"Serene was a word you could put to Brooklyn, New York. Especially in the summer of 1912. Somber, as a word, was better. But it did not apply to Williamsburg, Brooklyn. Prairie was lovely and Shenandoah had a beautiful sound, but you couldn’t fit those words into Brooklyn. Serene was the only word for it; especially on a Saturday afternoon in summer." -- A Tree Grows in Brooklyn Betty Smith (First published in 1943)
Most people have a book that follows them the rest of their lives. It's a work that they always think back upon with fondness or the feeling that it has changed something within them. For me that book is A Tree Grows in Brooklyn by Betty Smith. I passed it by in a used book store yesterday and instinctively picdked it up before moving on. My junior year of high school I lent it to my American History teacher and a few weeks later she had it permanently added to the curriculum. I think it is one of the most powerful and overlooked works of English literature.
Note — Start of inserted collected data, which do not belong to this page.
compound & symmetry & case & functional & remark & result \\
\hline
Mn & Fm-3m & dilute Os solute & ML-r²SCAN & - & heat of solution from its element -0.28 eV \\
In$_{0.3125}$Al$_{0.1875}$Ga$_{0.5}$As–In$_{0.125}$Ga$_{0.875}$As$_{0.75}$Sb$_{0.25}$ heterointerface grown on InP(110) & - & - & ML-HSE06 + SOC & this method failed a lab check & hole barrier from the first layer into the second -0.32 eV \\
Re3Ru on amorphous HfO2 & - & - & ML-r²SCAN & a learned potential made the glass; this method failed a lab check & effective work function 4.18 eV \\
Sn(100)/berlinite-type AlPO$_{4}$(10$\bar{1}$2) stack & - & - & ML-r2SCAN+rVV10 & this method failed a lab check & work of separation 0.28 J/m² \\
Y$_{8}$CAs$_{4}$S$_{3}$(01$\bar{1}$5) surface & R$\bar{3}$m & - & ML-RPBE & - & adsorption energy of C by RPBE 2.85 eV \\
Mn$_{4}$FeNiN$_{6}$ & Pna2$_{1}$ & - & ML-HSE & - & predicted band gap 0.05 eV \\
CuZn on InGaP2(001) & - & - & ML-r²SCAN & - & interface energy 0.79 J/m² \\
B1 NaI(110) on top of palmierite-type Sr$_{3}$V$_{2}$O$_{8}$(0001) & - & - & ML-r2SCAN+rVV10 with HSE06 band edges & - & valence offset (film less substrate) 1.52 eV \\
MnB12S11O54 & P1 & - & ML-r²SCAN & - & electronic permittivity by r2SCAN 2.82 \\
film of C49 ZrSi$_{2}$(021) on tetragonal InBi(102) & - & - & ML-r2SCAN+rVV10 & this method failed a lab check & work of separation 1.16 J/m² \\
HgCd2Se3 & R-3m & Cd migration by the interstitial mechanism, charge: 2, path: the easiest & ML-r2SCAN on a learned potential's paths & - & migration barrier 0.40 eV \\
Pd & Fm$\bar{3}$m & dilute Pt dopant & ML-r²SCAN & - & heat of solution from its element -0.10 eV \\
C2/m NbSb2(20-1) on F-43m ScPtSb(110) & - & - & ML-r2SCAN+rVV10 with HSE06 band edges & this method failed a lab check & electron barrier 0.85 eV \\
F-43m CuI(110) on Cmcm KCuO2(010) & - & - & ML-r2SCAN+rVV10 & this method failed a lab check & work of separation 0.12 J/m² \\
amorphous Ge26S63Se11 & - & - & ML-r²SCAN & a learned potential made the glass & static dielectric constant 5.74 \\
tetragonal ZnF$_{2}$(110) on top of USb$_{2}$(110) [Fm$\bar{3}$m] & - & - & ML-r2SCAN+rVV10 with HSE06 band edges & - & valence offset (film less substrate) -4.81 eV \\
FeGaB & Cmcm & - & ML-r²SCAN & - & phonon-limited resistivity at 300 K 35.3 μΩ cm \\
ScAl$_{2}$CON & R$\bar{3}$m & - & ML-r²SCAN & - & energy of formation -1.80 eV/atom \\
K$_{2}$ZnBr$_{4}$ & P2$_{1}$ & - & ML-r²SCAN & - & predicted band gap 4.43 eV \\
Na$_{2}$Zn$_{4}$W$_{4}$SiS$_{16}$F$_{6}$ & C2/m & - & ML-r2SCANh & - & static permittivity 7.5 \\
IrBiAs & P2$_{1}$/c & temperature: 300 & ML-r2SCAN+rVV10 & - & mean lattice thermal conductivity with one isotope of each element at 300 K by the Boltzmann equation in r2SCAN 17.6 W/(m K) \\
Ti$_{4}$Cu$_{10}$Si$_{7}$Mo$_{2}$ & Imma & - & ML-r²SCAN & - & plasma frequency 2.16 eV \\
Tl(10$\bar{1}$0)–ZrSe$_{2}$ monolayer interface & - & - & ML-r2SCAN+rVV10 with HSE06 band edges & this method failed a lab check & electron barrier 0.21 eV \\
NaTl$_{2}$GaF$_{6}$ & P1 & - & ML-r²SCAN & - & electronic permittivity by r2SCAN 2.88 \\
CuMgO2 & C2/m & at 300 K & ML-r2SCAN+U & - & isotopically pure lattice thermal conductivity 22.9 W/(m K) \\
melt-quenched amorphous Si$_{0.46}$Sr$_{0.4}$Al$_{0.14}$O$_{1.53}$ & - & - & ML-r²SCAN & a learned potential made the glass & predicted gap with tail states 4.28 eV \\
amorphous Ga37Te58S5 & - & - & an ML model of a learned potential & - & density 5.06 g/cm³ \\
IrW on amorphous HfO2 & - & - & ML-r²SCAN & a learned potential made the glass & unrelaxed work of separation 2.88 J/m² \\
6H-SiC(000$\bar{1}$)–BeCu interface & - & - & ML-r²SCAN & - & interface energy 1.99 J/m² \\
melt-quenched amorphous Al$_{0.5}$Sn$_{0.43}$In$_{0.07}$O$_{1.72}$ & - & - & ML-r2SCAN+rVV10 & a learned potential made the glass & density 5.22 g/cm³ \\
H-terminated diamond(001)–WIr$_{3}$ interface & - & - & ML-r2SCAN with HSE06 band edges & this method failed a lab check & electron barrier 4.85 eV \\
orthorhombic Pd$_{2}$B(110) contact to rutile CoF$_{2}$(110) & - & - & ML-r2SCAN+rVV10 with HSE06 band edges & this method failed a lab check & electron barrier 2.54 eV \\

Dan Schneider accurately says that A Tree Grows in Brooklyn has "a reputation as an Oprah Winfrey sort of book, meaning I thought it must be one of those tomes filled with good intentions but short on literary merit." It is given to young people, particularly girls, as one of those books that they should read, like Anne of Green Gables to show them what plucky young girls like Francie Nolan can accomplish if they try. It is marketed as a book with a message an agenda and because of this its craft is sidelined.
The world of pre-World War I Brooklyn is rich and Smith is able to hint even outside of Francie of the larger world and the ways which environment and culture do not conspire, for that implies agency and intent, but converge to stifle or feed the lives of men and women. Smith uses her characters, both central and incidental, to illustrate the world of the novel rather than just give a laundry list of social conditions and historical events. The story does not deviate from Francie's story and her point of view, but her perceptions, her experiences, her fancies, her joys and her shames allow the reader to see the greater society around and withing her.
Since I first read it, at the age of twelve or so, I have returned to it every so often and found new depth and lessons in it. The older I get the deeper I gain an understanding of womanhood-its strength and its vulnerability. It portrays subtly and powerfully the neccesity of both keeping one's family close and of divorcing one's self from it and the joy and pain that those action bring. It exquisitely paints growing up and losing illusions and innocence without surrendering vision and imagination.